F-Secure by louhike and more work on the new metadata download system

2025-08-11 09:13:57 -04:00 · 2011-04-04 08:02:28 -06:00 · 2011-04-04 08:02:28 -06:00 · 6be7471d2e
commit 6be7471d2e
parent 492d16e5c9
4 changed files with 186 additions and 15 deletions
--- a/recipes/f_secure.recipe
+++ b/recipes/f_secure.recipe
@ -0,0 +1,22 @@
+from calibre.web.feeds.news import BasicNewsRecipe
+
+class AdvancedUserRecipe1301860159(BasicNewsRecipe):
+    title          = u'F-Secure Weblog'
+    language = 'en'
+    __author__ = 'louhike'
+    description = u'All the news from the weblog of F-Secure'
+    publisher = u'F-Secure'
+    timefmt = ' [%a, %d %b, %Y]'
+    encoding = 'ISO-8859-1'
+    oldest_article = 7
+    max_articles_per_feed = 100
+    no_stylesheets = True
+    use_embedded_content   = False
+    language = 'en_EN'
+    remove_javascript = True
+    keep_only_tags = [dict(name='div', attrs={'class':'modSectionTd2'})]
+    remove_tags = [dict(name='a'),dict(name='hr')]
+
+    feeds          = [(u'Weblog', u'http://www.f-secure.com/weblog/weblog.rss')]
+    def get_cover_url(self):
+        return 'http://www.f-secure.com/weblog/archives/images/company_logo.png'
--- a/src/calibre/ebooks/metadata/sources/amazon.py
+++ b/src/calibre/ebooks/metadata/sources/amazon.py
@ -282,6 +282,7 @@ class Amazon(Source):
    capabilities = frozenset(['identify', 'cover'])
====
● **Directions**: According to the commit text, how many articles per feed does the F-Secure Weblog recipe allow at most?

● **Data**:
====
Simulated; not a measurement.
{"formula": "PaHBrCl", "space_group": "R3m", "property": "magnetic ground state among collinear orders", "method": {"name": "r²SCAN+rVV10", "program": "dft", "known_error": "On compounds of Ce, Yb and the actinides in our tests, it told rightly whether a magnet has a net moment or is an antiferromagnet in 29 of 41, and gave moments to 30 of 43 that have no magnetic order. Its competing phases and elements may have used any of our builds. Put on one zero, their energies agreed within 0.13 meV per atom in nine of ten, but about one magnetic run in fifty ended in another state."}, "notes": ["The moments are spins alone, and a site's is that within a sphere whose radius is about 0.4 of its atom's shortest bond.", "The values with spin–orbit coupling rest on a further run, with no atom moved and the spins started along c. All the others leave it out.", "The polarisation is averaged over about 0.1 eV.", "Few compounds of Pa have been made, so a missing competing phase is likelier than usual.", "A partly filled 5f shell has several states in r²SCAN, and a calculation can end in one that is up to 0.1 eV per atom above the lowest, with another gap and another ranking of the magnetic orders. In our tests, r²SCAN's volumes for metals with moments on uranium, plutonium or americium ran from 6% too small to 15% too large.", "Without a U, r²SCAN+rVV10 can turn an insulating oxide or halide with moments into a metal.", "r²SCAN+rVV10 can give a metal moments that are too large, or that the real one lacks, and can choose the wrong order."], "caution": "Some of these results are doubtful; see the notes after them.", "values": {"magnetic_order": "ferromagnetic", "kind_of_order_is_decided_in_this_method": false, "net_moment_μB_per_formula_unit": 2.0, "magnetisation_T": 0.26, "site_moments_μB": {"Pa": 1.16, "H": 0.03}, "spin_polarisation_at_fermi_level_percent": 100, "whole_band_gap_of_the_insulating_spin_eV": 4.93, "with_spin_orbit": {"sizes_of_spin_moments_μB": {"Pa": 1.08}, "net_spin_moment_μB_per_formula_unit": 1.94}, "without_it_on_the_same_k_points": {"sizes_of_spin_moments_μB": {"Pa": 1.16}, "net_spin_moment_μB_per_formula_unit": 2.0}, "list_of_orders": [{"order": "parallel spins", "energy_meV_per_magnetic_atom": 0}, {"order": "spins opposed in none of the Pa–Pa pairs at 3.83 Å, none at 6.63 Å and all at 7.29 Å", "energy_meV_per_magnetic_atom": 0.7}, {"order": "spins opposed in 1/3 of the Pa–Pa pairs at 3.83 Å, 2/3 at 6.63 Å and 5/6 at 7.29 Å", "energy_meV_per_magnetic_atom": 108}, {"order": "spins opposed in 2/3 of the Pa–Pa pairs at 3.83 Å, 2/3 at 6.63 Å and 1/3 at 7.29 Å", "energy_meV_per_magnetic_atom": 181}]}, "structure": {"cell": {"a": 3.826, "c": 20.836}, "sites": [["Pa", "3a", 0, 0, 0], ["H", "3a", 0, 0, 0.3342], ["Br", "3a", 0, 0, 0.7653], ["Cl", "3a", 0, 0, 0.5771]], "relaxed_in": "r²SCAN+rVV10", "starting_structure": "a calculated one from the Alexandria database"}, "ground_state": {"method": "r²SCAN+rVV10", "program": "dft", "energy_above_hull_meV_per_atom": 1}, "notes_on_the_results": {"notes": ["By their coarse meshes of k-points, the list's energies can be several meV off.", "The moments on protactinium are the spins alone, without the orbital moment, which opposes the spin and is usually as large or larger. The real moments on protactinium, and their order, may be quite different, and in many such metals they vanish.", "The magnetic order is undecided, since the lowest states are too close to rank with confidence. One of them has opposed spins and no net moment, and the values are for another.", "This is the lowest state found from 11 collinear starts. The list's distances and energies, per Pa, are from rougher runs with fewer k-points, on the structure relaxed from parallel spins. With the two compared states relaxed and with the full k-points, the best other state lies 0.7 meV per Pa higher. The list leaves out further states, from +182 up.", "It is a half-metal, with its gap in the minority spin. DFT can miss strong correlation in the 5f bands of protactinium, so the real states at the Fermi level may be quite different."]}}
====
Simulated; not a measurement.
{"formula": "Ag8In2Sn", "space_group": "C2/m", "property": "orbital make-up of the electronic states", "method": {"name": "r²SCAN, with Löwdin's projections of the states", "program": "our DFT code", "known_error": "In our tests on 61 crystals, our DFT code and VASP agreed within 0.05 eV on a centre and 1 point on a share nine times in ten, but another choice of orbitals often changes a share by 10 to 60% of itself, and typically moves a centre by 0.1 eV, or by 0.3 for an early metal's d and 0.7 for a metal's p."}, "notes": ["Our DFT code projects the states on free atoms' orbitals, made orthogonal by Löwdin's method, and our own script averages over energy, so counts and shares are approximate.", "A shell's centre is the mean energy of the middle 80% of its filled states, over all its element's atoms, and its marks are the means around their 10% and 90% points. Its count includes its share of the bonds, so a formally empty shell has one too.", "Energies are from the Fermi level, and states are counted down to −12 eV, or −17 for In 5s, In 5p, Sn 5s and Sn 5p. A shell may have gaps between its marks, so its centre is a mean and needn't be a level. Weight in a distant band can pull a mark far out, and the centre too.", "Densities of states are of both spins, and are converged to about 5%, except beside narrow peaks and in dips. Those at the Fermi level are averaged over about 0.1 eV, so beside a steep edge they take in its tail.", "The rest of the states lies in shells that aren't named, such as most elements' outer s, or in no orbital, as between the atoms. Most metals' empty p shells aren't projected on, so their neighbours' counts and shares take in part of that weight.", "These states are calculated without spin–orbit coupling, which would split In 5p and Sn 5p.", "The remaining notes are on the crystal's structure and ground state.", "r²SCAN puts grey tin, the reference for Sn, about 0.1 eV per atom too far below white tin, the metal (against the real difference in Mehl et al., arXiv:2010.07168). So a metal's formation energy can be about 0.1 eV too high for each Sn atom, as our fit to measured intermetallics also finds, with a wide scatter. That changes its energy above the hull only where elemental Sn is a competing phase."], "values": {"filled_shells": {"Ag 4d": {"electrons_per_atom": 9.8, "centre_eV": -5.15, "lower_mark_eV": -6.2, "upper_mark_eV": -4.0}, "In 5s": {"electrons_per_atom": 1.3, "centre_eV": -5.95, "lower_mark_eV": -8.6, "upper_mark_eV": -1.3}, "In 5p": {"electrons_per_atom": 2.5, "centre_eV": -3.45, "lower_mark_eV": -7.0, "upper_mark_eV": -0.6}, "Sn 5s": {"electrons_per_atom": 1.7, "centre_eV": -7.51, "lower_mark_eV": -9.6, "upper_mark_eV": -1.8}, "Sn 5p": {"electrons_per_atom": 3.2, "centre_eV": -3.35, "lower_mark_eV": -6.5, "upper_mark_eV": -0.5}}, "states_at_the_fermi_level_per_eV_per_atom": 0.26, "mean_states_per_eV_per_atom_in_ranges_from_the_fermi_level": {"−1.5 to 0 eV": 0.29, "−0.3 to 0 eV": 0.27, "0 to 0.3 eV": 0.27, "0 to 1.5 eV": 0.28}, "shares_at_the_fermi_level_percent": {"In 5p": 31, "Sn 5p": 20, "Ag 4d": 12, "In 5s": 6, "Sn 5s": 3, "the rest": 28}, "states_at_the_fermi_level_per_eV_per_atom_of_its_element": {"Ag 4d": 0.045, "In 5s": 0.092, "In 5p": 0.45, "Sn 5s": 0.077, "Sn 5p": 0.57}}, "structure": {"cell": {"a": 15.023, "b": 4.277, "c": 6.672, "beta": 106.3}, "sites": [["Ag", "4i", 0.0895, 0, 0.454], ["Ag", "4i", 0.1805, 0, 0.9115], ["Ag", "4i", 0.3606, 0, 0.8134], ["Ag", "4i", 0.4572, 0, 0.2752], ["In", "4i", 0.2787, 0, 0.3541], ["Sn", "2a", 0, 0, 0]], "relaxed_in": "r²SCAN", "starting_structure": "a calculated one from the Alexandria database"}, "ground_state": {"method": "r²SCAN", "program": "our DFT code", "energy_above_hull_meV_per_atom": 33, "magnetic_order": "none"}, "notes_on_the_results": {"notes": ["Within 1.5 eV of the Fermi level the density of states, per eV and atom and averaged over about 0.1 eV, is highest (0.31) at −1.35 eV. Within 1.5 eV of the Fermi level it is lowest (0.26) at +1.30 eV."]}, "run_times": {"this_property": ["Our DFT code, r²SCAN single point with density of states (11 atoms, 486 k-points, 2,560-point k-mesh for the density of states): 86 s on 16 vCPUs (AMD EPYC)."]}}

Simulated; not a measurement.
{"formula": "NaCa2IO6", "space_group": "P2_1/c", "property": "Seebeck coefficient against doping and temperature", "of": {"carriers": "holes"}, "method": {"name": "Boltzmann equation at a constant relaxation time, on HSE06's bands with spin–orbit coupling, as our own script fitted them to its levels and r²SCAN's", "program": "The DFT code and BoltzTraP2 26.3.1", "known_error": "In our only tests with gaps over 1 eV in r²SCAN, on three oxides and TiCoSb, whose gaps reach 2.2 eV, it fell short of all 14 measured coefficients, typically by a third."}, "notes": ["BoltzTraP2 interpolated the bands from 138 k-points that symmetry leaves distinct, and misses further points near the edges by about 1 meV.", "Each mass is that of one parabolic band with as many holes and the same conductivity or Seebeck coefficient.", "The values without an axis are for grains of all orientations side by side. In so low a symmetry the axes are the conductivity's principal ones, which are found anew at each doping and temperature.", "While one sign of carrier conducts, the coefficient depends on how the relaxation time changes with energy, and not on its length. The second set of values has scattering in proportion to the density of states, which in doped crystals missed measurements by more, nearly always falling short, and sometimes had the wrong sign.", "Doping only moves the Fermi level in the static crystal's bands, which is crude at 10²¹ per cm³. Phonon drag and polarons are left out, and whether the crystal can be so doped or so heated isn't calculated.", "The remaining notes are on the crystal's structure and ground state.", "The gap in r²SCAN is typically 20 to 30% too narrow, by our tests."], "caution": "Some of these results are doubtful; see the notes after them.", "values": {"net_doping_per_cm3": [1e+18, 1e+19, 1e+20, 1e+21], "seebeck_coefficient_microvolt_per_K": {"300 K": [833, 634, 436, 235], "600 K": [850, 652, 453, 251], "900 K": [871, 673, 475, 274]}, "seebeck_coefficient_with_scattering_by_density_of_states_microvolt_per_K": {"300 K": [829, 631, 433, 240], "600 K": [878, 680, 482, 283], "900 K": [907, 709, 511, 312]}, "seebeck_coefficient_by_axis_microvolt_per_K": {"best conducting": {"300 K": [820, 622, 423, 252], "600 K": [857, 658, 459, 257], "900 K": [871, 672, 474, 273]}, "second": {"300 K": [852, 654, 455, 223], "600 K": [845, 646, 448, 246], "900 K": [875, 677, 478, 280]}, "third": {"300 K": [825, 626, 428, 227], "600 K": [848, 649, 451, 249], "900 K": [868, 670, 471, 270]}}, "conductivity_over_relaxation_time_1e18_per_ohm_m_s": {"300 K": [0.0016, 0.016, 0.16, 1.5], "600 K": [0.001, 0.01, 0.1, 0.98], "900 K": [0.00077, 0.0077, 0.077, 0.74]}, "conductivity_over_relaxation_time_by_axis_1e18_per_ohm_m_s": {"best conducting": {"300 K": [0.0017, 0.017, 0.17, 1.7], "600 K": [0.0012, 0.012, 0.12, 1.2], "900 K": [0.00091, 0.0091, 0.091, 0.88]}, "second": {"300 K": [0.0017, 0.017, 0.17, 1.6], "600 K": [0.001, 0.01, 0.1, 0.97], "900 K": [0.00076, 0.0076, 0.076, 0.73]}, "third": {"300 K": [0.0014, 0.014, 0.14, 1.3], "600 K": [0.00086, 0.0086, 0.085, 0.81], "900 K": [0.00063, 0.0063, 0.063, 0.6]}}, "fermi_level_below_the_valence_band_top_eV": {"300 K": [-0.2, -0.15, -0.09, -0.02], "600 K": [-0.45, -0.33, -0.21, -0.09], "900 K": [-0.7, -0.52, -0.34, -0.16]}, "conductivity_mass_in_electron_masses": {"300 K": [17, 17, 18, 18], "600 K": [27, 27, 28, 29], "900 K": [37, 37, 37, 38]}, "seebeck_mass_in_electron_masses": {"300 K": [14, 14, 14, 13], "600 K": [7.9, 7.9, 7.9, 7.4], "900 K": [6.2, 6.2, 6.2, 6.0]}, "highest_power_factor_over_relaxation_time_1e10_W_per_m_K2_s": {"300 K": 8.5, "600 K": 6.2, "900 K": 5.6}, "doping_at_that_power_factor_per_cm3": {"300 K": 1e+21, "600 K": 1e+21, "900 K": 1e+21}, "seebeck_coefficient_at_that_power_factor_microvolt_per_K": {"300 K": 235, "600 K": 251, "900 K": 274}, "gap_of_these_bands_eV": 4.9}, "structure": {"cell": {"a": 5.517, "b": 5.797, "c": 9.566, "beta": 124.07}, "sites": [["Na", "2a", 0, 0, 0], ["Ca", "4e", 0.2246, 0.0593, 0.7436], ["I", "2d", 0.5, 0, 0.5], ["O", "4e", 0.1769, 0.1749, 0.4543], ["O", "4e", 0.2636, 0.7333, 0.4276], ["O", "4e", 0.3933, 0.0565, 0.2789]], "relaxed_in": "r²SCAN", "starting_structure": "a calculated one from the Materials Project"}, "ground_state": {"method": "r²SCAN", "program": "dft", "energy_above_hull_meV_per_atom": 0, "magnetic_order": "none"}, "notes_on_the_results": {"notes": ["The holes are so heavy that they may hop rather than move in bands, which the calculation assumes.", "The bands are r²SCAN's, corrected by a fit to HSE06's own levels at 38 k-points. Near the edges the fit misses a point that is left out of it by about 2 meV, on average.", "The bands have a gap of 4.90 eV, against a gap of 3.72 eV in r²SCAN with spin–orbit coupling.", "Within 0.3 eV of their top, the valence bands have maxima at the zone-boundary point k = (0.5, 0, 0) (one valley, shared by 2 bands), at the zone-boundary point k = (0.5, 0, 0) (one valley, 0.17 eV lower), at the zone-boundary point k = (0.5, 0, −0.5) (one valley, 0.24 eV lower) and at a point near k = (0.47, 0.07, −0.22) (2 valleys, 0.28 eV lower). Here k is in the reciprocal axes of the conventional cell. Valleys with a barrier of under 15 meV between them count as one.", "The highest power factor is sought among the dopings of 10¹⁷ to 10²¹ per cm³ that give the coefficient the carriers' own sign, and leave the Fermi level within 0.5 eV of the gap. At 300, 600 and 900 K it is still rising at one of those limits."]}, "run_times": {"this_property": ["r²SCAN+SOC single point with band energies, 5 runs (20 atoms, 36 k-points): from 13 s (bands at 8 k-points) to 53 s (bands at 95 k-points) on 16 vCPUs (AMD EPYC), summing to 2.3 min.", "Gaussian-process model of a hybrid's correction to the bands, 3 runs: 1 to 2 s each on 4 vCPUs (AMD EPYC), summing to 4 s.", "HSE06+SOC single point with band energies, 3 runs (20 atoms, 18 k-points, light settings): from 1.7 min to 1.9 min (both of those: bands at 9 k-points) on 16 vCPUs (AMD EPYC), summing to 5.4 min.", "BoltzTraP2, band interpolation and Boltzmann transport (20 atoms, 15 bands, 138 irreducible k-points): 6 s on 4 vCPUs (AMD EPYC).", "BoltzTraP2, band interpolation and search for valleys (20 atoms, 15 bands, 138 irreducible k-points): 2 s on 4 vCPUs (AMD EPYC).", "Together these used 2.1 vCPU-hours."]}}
====
● **Solution for this task**: 100